California will add 20,000 MW of renewable electricity by 2020 according to the vision new state governor Jerry Brown unveiled in his inaugural speech on Monday.
This figure will comprise 12,000 MW or 12 gigawatts of localized electricity generation – energy produced onsite or via small energy systems adjacent to where power will be consumed. Another 8 GW will be from large-scale renewable energy projects.
Localizing energy production means installing solar systems with up to 2 MW of capacity on roofs of warehouses, parking lots, schools and commercial buildings, and constructing solar projects with up to 20 MW of capacity on public and private lands.
Meanwhile, 8 GW of large-scale projects is said to be attainable if California will require that 33 percent of its electricity be sourced from renewable sources.
Mr. Brown, a Democrat, has asked relevant agencies to contribute to his clean energy vision.
He urged the California Energy Commission to devise a plan by July that will reduce the approval time – from the current six to eight years to a maximum of three years – for highest priority generation and transmission projects.

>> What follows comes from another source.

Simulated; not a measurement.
{"formula": "Ba2Rh2Sb", "space_group": "C2/c", "property": "orbital make-up of the electronic states", "method": {"name": "r²SCAN+rVV10, with Löwdin's projections of the states", "program": "our DFT code", "known_error": "In our tests on 61 crystals, our DFT code and VASP agreed within 0.05 eV on a centre and 1 point on a share nine times in ten, but another choice of orbitals often changes a share by 10 to 60% of itself, and typically moves a centre by 0.1 eV, or by 0.3 for an early metal's d and 0.7 for a metal's p."}, "notes": ["Our DFT code projects the states on free atoms' orbitals, made orthogonal by Löwdin's method, and our own script averages over energy, so counts and shares are approximate.", "A shell's centre is the mean energy of the middle 80% of its filled states, over all its element's atoms, and its marks are the means around their 10% and 90% points. Its count includes its share of the bonds, so a formally empty shell has one too.", "Energies are from the Fermi level, and states are counted down to −12 eV, or −17 for Ba 5p, Sb 5s and Sb 5p. A shell may have gaps between its marks, so its centre is a mean and needn't be a level. Weight in a distant band can pull a mark far out, and the centre too.", "Densities of states are of both spins, and are converged to about 5%, except beside narrow peaks and in dips. Those at the Fermi level are averaged over about 0.1 eV, so beside a steep edge they take in its tail.", "The rest of the states lies in shells that aren't named, such as most elements' outer s, or in no orbital, as between the atoms. Most metals' empty p shells aren't projected on, so their neighbours' counts and shares take in part of that weight.", "The empty d shell of Ba is projected on for the shares, and not for the counts.", "The d shell of Ba is wide enough to take in part of the neighbours' states, so its weight at the Fermi level can be too high.", "These states are calculated without spin–orbit coupling, which would split Ba 5p and Sb 5p."], "values": {"filled_shells": {"Ba 5p": {"electrons_per_atom": 6.0, "centre_eV": -13.66, "lower_mark_eV": -14.2, "upper_mark_eV": -13.0}, "Rh 4d": {"electrons_per_atom": 8.7, "centre_eV": -1.9, "lower_mark_eV": -3.4, "upper_mark_eV": -0.9}, "Sb 5s": {"electrons_per_atom": 1.7, "centre_eV": -9.81, "lower_mark_eV": -10.5, "upper_mark_eV": -6.2}, "Sb 5p": {"electrons_per_atom": 3.8, "centre_eV": -3.37, "lower_mark_eV": -4.8, "upper_mark_eV": -0.8}}, "states_at_the_fermi_level_per_eV_per_atom": 0.2, "mean_states_per_eV_per_atom_in_ranges_from_the_fermi_level": {"−1.5 to 0 eV": 0.9, "−0.3 to 0 eV": 0.25, "0 to 0.3 eV": 0.43, "0 to 1.5 eV": 0.6}, "shares_at_the_fermi_level_percent": {"Rh 4d": 40, "Ba 5d": 28, "Sb 5p": 18, "Sb 5s": 2, "the rest": 13}, "states_at_the_fermi_level_per_eV_per_atom_of_its_element": {"Ba 5d": 0.14, "Rh 4d": 0.19, "Sb 5s": 0.015, "Sb 5p": 0.17}}, "structure": {"cell": {"a": 10.266, "b": 6.255, "c": 8.259, "beta": 101.93}, "sites": [["Ba", "8f", 0.1456, 0.1331, 0.1429], ["Rh", "8f", 0.1318, 0.3665, 0.4992], ["Sb", "4e", 0, 0.6064, 0.25]], "relaxed_in": "r²SCAN+rVV10", "starting_structure": "a calculated one from the Alexandria database"}, "ground_state": {"method": "r²SCAN+rVV10", "program": "our DFT code", "energy_above_hull_meV_per_atom": 78, "magnetic_order": "none"}, "notes_on_the_results": {"notes": ["Within 1.5 eV of the Fermi level the density of states, per eV and atom and averaged over about 0.1 eV, is highest (1.89) at the lower end of that range. Within 1.5 eV of the Fermi level it is lowest (0.15) at −0.05 eV."]}, "run_times": {"this_property": ["Our DFT code, r²SCAN+rVV10 single point with density of states, 2 runs (10 atoms, 245 k-points, 1,352-point k-mesh for the density of states): 52 to 63 s each on 16 vCPUs (AMD EPYC).", "Of these, the runs added for the analysis of the shells (methods run: r²SCAN+rVV10) used 17 vCPU-minutes.", "Of these, the runs added for the analysis of the Fermi level (methods run: r²SCAN+rVV10) used 14 vCPU-minutes.", "A calculation may also rest on runs that weren't added for it."]}}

To further cut permitting delays, Mr. Brown promised he will ensure that agencies, such as the energy commission and the California Independent System Operator, will work together to eliminate overlapping project reviews.

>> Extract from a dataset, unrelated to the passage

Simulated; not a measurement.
{"formula": "TbErAg2Se4", "space_group": "Cmm2", "property": "point defect", "of": {"defect": "Zr on Tb's site"}, "method": {"name": "DD-RSH-CAM supercell at one k-point, with the atoms held where r²SCAN left them after a search in PBEsol, and corrected for its size", "program": "VASP 6.6.1, with our DFT code for the band gap and the permittivities, and pydefect 0.10.1 for the correction", "known_error": "Seventeen donors' levels were 0.19 eV from measured ones on average, but the six deeper than 0.1 eV were 0.4 off and the worst 1.7."}, "notes": ["Charges from +1 to −1 were calculated, in a supercell of 48 atoms whose images lie 9.6 Å apart. There, at one mean-value k-point, away from Γ, VASP relaxed eleven defect structures with PBEsol, and then, with r²SCAN, the best at each charge that the defect held. A relaxation stops, often at its first step in the second functional, once it is predicted to gain under 4 meV more in the first or 8 meV in the second, and that gain is counted. One that runs out of steps may have up to 50 meV left. The size correction (after Kumagai and Oba) uses a static permittivity of 17.3 to 17.9 by axis.", "Where Zr has a partly filled d or f shell, its levels are less sure, since its structures and spins come from semilocal functionals, and a hybrid too can misplace such a shell.", "Each charge's spin was chosen at a k-point that splits degenerate levels, and in PBEsol unless another came close there, so a higher one may be the true one. Only the nearest neighbours are listed, so longer bonds may be left out.", "The remaining notes are on the crystal's structure and ground state.", "Tb and Er are calculated as trivalent, with their 4f electrons held in the core, so those moments and levels are left out. Their PAW files are pslibrary's, regenerated with an added f projector that was set by agreement with VASP.", "r²SCAN puts Cu's and Ag's filled d levels too high, so such a compound's gap is typically 0.6 to 1.1 eV too narrow, and can close."], "caution": "Some of these results are doubtful; see the notes after them.", "structure": {"cell": {"a": 9.553, "b": 9.552, "c": 4.262}, "sites": [["Ag", "4c", 0.25, 0.25, 0], ["Tb", "2a", 0, 0, 0.2108], ["Er", "2b", 0, 0.5, 0.7845], ["Se", "4d", 0.204, 0, 0.7191], ["Se", "4e", 0, 0.3005, 0.2757]], "relaxed_in": "r²SCAN", "starting_structure": "a calculated one from the Open Quantum Materials Database"}, "values": {"host_band_gap_eV": 2.06, "stable_charges": [1, 0, -1], "further_charges_may_be_stable": true, "transition_levels": [{"charges": "+1/0", "above_valence_band_eV": 1.31, "below_conduction_band_eV": 0.75}, {"charges": "0/-1", "above_valence_band_eV": 2.05, "below_conduction_band_eV": 0.01}]}, "ground_state": {"method": "r²SCAN", "program": "our DFT code", "energy_above_hull_meV_per_atom": 0, "magnetic_order_without_4f_moments": "none"}, "notes_on_the_results": {"notes": ["VASP then ran DD-RSH-CAM on four of the defect's structures and on the perfect cell, with the atoms held. Those are the states that were stable in r²SCAN or might become so, with any other spin that lay lowest in PBEsol but that neither of the two could hold, and the hybrid hasn't tested any other charge. The valence-band top is the perfect cell's highest level, moved by r²SCAN's step from its k-point to the true top, and the gap of 2.1 eV is DD-RSH-CAM's by our DFT code. The 4f electrons of Tb and Er are held in the core, so any band edge, level or trapping that they would bring is left out. DD-RSH-CAM's share of exact exchange falls from 100% at short range to 13% at long range, which is the inverse of the crystal's electronic permittivity, and is half way between at 0.4 Å.", "As the Fermi level rises through the gap, the defect's charge goes from +1 to 0, then −1. (+1/0) lies 1.31 eV above the valence-band top and 0.75 eV below the conduction-band bottom. (0/−1) lies 2.05 eV above the valence-band top and 0.01 eV below the conduction-band bottom.", "Counting from the valence-band top, the study from r²SCAN's energies, in HSE06's gap of 1.8 eV, has (+1/0) at 1.20 eV. That puts (+1/0) 0.62 eV below HSE06's conduction-band bottom. That study's energy at a charge of 0 isn't plain r²SCAN's, whose self-interaction tends to spread a carrier. The trapped electron's energy is taken from its orbital, as calculated in the same structure without that carrier.", "At a charge of +1, it has 6 Se at 2.69 to 2.82 Å, where Tb had 6 Se at 2.86 to 2.91 Å. At a charge of 0, with one unpaired electron and 83% of the atoms' spin on one Zr, it has 6 Se at 2.78 to 2.85 Å, where Tb had 6 Se at 2.86 to 2.91 Å. At a charge of −1, with two unpaired electrons and 76% of the atoms' spin on one Zr, it has 6 Se at 2.85 to 2.90 Å and 2 Ag at 3.46 Å, where Tb had 6 Se at 2.86 to 2.91 Å and 2 Ag at 3.49 Å.", "With self-interaction taken out, the study in r²SCAN traps an electron 0.62 eV from the conduction-band bottom, at a charge of 0. Methods can differ by half an eV or more on such a carrier, even on one structure.", "No starting structure put a second electron into the first one's distortion, so a state with two may lie lower than any here, which would deepen its level or add one.", "The level (0/−1) lies so near the conduction-band bottom that the charge −1 may not be stable."]}, "run_times": {"this_property": ["Our DFT code, r²SCAN DFPT permittivity and Born charges with their ground state (8 atoms, 128 k-points, 1,024-point k-mesh for the field's response in a reduced basis): 2.5 min on 16 vCPUs (AMD EPYC).", "Our DFT code, RPA@r²SCAN dielectric matrix at one q-point with its ground state (8 atoms, 2 k-points, 811 empty bands, 150 eV screening cutoff): 8 s on 16 vCPUs (AMD EPYC).", "Our DFT code, DD-RSH-CAM single point (8 atoms, 105 k-points): 2.8 min on 16 vCPUs (Intel Xeon).", "Our DFT code, DD-RSH-CAM's screened stand-in single point with band energies (8 atoms, 105 k-points, bands at 3 k-points): 98 s on 16 vCPUs (AMD EPYC).", "Our DFT code, r²SCAN single point (8 atoms, 48 k-points): 22 s on 4 vCPUs (Intel Xeon).", "Our DFT code, HSE06 single point with band energies (8 atoms, 105 k-points, bands at 3 k-points): 94 s on 16 vCPUs (AMD EPYC).", "Our DFT code, r²SCAN single point with band energies (8 atoms, 108 k-points, bands at 4 k-points): 29 s on 4 vCPUs (Intel Xeon).", "Our DFT code, r²SCAN DFPT Γ-point phonons, permittivity and Born charges with their ground state (8 atoms, 128 k-points, 1,024-point k-mesh for the field's response in a reduced basis): 8.3 min on 16 vCPUs (Intel Xeon).", "pydefect, finite-size charge corrections, 19 runs: 2 s each on 4 vCPUs, summing to 38 s.", "Its runs, timed or not, include those on the perfect crystal, and the semilocal search for the defect's structures."]}}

Mr. Brown also called on the California Public Utilities Commission to implement a feed-in tariff system to incentivize small-scale renewable energy systems.

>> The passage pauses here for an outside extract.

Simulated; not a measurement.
{"formula": "Y2Cr3O12", "space_group": "Pba2", "property": "relaxed structure and formation energy", "method": {"name": "r²SCAN", "program": "dft", "known_error": "On oxides and halides in our tests, it missed measured formation enthalpies by 0.07 eV per atom and volumes by 1% on average. Its competing phases and elements may have used any of our builds. Put on one zero, their energies agreed within 0.13 meV per atom in nine of ten, but about one magnetic run in fifty ended in another state."}, "notes": ["The hull is built from a list of measured and predicted phases of these elements, in the same method. Most of those were relaxed by a learned potential and then loosely by DFT, which in a few left the potential's cell as it was.", "In our tests the cohesive energies of 22 transition metals missed by 0.4 eV per atom on average, and a compound carries its elements' errors in proportion.", "A label such as Y1 counts that element's sites, in the structure's order.", "The gap in r²SCAN is typically 20 to 30% too narrow, by our tests."], "values": {"formation_energy_eV_per_atom": -2.49, "energy_above_hull_meV_per_atom": 0, "cohesive_energy_eV_per_atom": 5.6, "band_gap_eV": 2.42, "gap_is_direct": false, "least_direct_gap_eV": 2.44, "density_g_per_cm3": 3.39, "volume_Å3_per_atom": 15.17, "magnetic_order": "none", "dimensions_of_bonding": 3, "is_polar": true, "nearest_neighbours_Å": {"Cr–O": 1.62, "Y–O": 2.23}, "neighbours": {"Y1 and Y2": "7 O at 2.23 to 2.39 Å", "Cr1, Cr2 and Cr3": "4 O at 1.62 to 1.68 Å [CrO₄ tetrahedron]", "O1 and O6": "1 Cr at 1.68 Å and 2 Y at 2.34 to 2.39 Å", "O2, O3, O4, O5, O7, O8, O9, O10, O11 and O12": "1 Cr at 1.62 to 1.64 Å and 1 Y at 2.23 to 2.35 Å"}, "shortest_distances_of_other_pairs_Å": {"Y–Cr": 3.46, "Y–Y": 3.84}, "lowest_mixture_of_other_formulas": [{"formula": "YCrO4", "space_group": "C222", "share_of_atoms": 0.706, "formation_energy_eV_per_atom": -2.837, "structure_is_from": "the Materials Project"}, {"formula": "Cr5O12", "space_group": "Pbcn", "share_of_atoms": 0.2, "formation_energy_eV_per_atom": -1.969, "structure_is_from": "the Materials Project"}, {"formula": "O2", "space_group": "C2/m", "share_of_atoms": 0.094, "formation_energy_eV_per_atom": -0.028, "structure_is_from": "the Materials Project"}], "energy_above_that_mixture_meV_per_atom": -91}, "structure": {"cell": {"a": 9.98, "b": 10.017, "c": 10.318}, "sites": [["Y", "4c", 0.0103, 0.1923, 0], ["Y", "4c", 0.1924, 0.5066, 0.4723], ["Cr", "4c", 0.0038, 0.7892, 0.3783], ["Cr", "4c", 0.2096, 0.5135, 0.093], ["Cr", "4c", 0.2394, 0.7591, 0.7355], ["O", "4c", 0.0071, 0.3704, 0.4272], ["O", "4c", 0.023, 0.203, 0.2231], ["O", "4c", 0.1085, 0.1218, 0.4528], ["O", "4c", 0.123, 0.8254, 0.8264], ["O", "4c", 0.1194, 0.3959, 0.0289], ["O", "4c", 0.1299, 0.9942, 0.0472], ["O", "4c", 0.1546, 0.8395, 0.412], ["O", "4c", 0.1492, 0.1885, 0.8292], ["O", "4c", 0.1626, 0.6611, 0.045], ["O", "4c", 0.1723, 0.6479, 0.6399], ["O", "4c", 0.1909, 0.3749, 0.6463], ["O", "4c", 0.1991, 0.5088, 0.2498]], "relaxed_in": "r²SCAN", "before_relaxation": {"source": "a guess, made by putting other elements into another crystal's structure, and relaxing or resizing it with learned potentials", "space_group": "Pba2", "cell": {"a": 10.134, "b": 10.146, "c": 10.348}, "sites": [["Y", "4c", 0.0046, 0.192, 0], ["Y", "4c", 0.1918, 0.5028, 0.4713], ["Cr", "4c", 0.0007, 0.7887, 0.3783], ["Cr", "4c", 0.2108, 0.5062, 0.0924], ["Cr", "4c", 0.2443, 0.754, 0.7357], ["O", "4c", 0.0036, 0.3705, 0.4268], ["O", "4c", 0.0122, 0.2034, 0.222], ["O", "4c", 0.1226, 0.1323, 0.4442], ["O", "4c", 0.129, 0.818, 0.8276], ["O", "4c", 0.1303, 0.3819, 0.0329], ["O", "4c", 0.1299, 0.9972, 0.045], ["O", "4c", 0.142, 0.8502, 0.4239], ["O", "4c", 0.1432, 0.1893, 0.8301], ["O", "4c", 0.1523, 0.6474, 0.0401], ["O", "4c", 0.1809, 0.6401, 0.6415], ["O", "4c", 0.1904, 0.3681, 0.6429], ["O", "4c", 0.202, 0.5038, 0.2495]]}}, "notes_on_the_results": {"notes": ["DFT reaches this structure both by itself and after a learned potential has taken the relaxation's first steps. No distortion of lower symmetry was looked for, except any that an order of spins or orbitals brings, so the crystal may be unstable against one.", "Through its 7 O, each Y shares an edge with 1 Y, and corners with 7 Cr. Through their 4 O, Cr1 and Cr2 each share corners with 5 Y. Through its 4 O, Cr3 shares corners with 4 Y.", "The formation energy is relative to hcp Y (ferromagnetic in r²SCAN, unlike the real metal; the moments lower that metal by about 40 meV per Y atom), antiferromagnetic bcc Cr and O₂ molecules.", "Another structure of this formula, one from the Materials Project in space group Fddd, lies 12 meV per atom above the crystal.", "The relaxed crystal is itself among the listed phases, one built by analogy with a form of Y₂Mo₃O₁₂.", "No moments survive from a start with parallel spins.", "The band gap is indirect, from a point near k = (0, 0.31, 0.5) to Γ. The least direct gap lies at Γ. Here k is in the reciprocal axes of the conventional cell."]}, "run_times": {"relaxation_and_ground_state": ["The learned potential PET-OMat, first guess at the structure, which DFT may not use (68 atoms): 17 s on 4 vCPUs (AMD EPYC).", "r²SCAN single point, 3 runs (68 atoms): from 46 s (36 k-points) to 1.9 min (3×3×3 k-mesh, spin-polarised) on 16 vCPUs (Intel Xeon), summing to 4.1 min.", "r²SCAN relaxation, 2 runs (68 atoms): 28 s (8 k-points, 6 steps) and 2.0 min (3×3×3 k-mesh, 8 steps) on 16 vCPUs (Intel Xeon).", "r²SCAN single point with band energies, 2 runs (68 atoms, 3×3×3 k-mesh): 65 s (bands at 14 k-points) and 2.0 min (bands at 47 k-points) on 16 vCPUs (Intel Xeon).", "Together these used 2.6 vCPU-hours."]}}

The state and local government and utilities were asked to execute programs that will provide loans to businesses and homeowners for the costs of their efficiency efforts and to help them save on property tax and utility bills.
The Brown government also aims to boost energy storage development in California and construction to address the intermittency of renewable power.
“If utilities procure storage equivalent to 5 percent of their peak load demand, approximately 8,500 permanent new jobs would be created,” said Mr. Brown.
All in all, Mr. Brown says the plan would yield 500,000 new jobs in research and development, manufacturing, construction, installation and maintenance over the next decade.
California, the eighth largest economy in the world if it were a country, has become a leader in environmental and energy technology, partly because of all-out government support under former Governor Arnold Schwarzenegger, whose term expired.
The state was home to almost all of the renewable energy development in the United States in the 1990’s and was once the site for over 90 percent of the world’s wind energy capacity.